[Reading text — start]

In the first novel in Searle’s planned trilogy, two brothers—a cop and a journalist—investigate two suspicious deaths in 1984 rural Minnesota.

Boston Meade itches to return to Chicago as editor-in-chief of the major newspaper American Outlook. The divorced journalist has lately served as interim chief of small-town Minnesota newspaper the Alton County Statesman since his father, the paper’s owner and editor, died. While pursuing a bootlegging story, intern Peder Norgaard discovers the bones of the long-missing Minneapolis detective Max Kaplan. Peder digs into the mystery, and soon, his own body is found at the bottom of a ravine, and his notes have gone missing. The same day, World War II veteran Eliot Ferrall is found dead in his truck, a possible suicide—but there are no fingerprints on the gun and no blood in the cab. Suspicious as the deaths are, county sheriff Jack Meade finds no hard evidence to declare them murders. Jack, who’s biracial, was an 8-year-old orphan when Boston’s white family adopted him; he and Boston have been best friends ever since, but now they’re divided by Jack’s handling of the investigations. Boston’s hired a new editor for the paper—Ginger O’Meara, whom he dated in high school—but vows to stick around until there’s closure on Peder’s death. Meanwhile, Jack faces a charged reelection battle against white Dwayne Jager, whose slogan is “He’s one of us!” Searle delivers a page-turning mystery that tackles a host of issues, including racism, immigration, family conflicts, and job stress, and even includes a bit of romance. The author is a Minnesotan himself who was raised on a farm, and he ably manages to capture the state’s landscape (“his gaze took in the fencerows that divided southeastern Minnesota into fields of corn and soybeans, oats and pastures interspersed with groves and farmsteads”) and the pleasures of small-town life in a relatively low-tech era. The book is populated by several believable and flawed characters, and the potential suspects are likely to keep readers guessing.

A strong start to a new mystery series with a fine sense of place.

[Reading text — finish]

* Requirement
According to the review of the mystery novel set in rural Minnesota, whose bones does the intern Peder Norgaard discover while pursuing a bootlegging story?

[Source data — start]

Relaxed surfaces of Ta5Ge3 (I4/mcm)

Miller indices refer to the conventional cell with roughly a = 6.6 Å, c = 12.0 Å. A slab's termination, or an adsorbate's site, needn't be the most stable one. Unless it was free, the lattice is the bulk crystal's, which may come from another functional.

A (213) slab (36 Ge and 60 Ta atoms), relaxed in RPBE:
96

[Source data — finish]

* Solution to the exercise
He discovers the bones of Max Kaplan, a long-missing Minneapolis detective.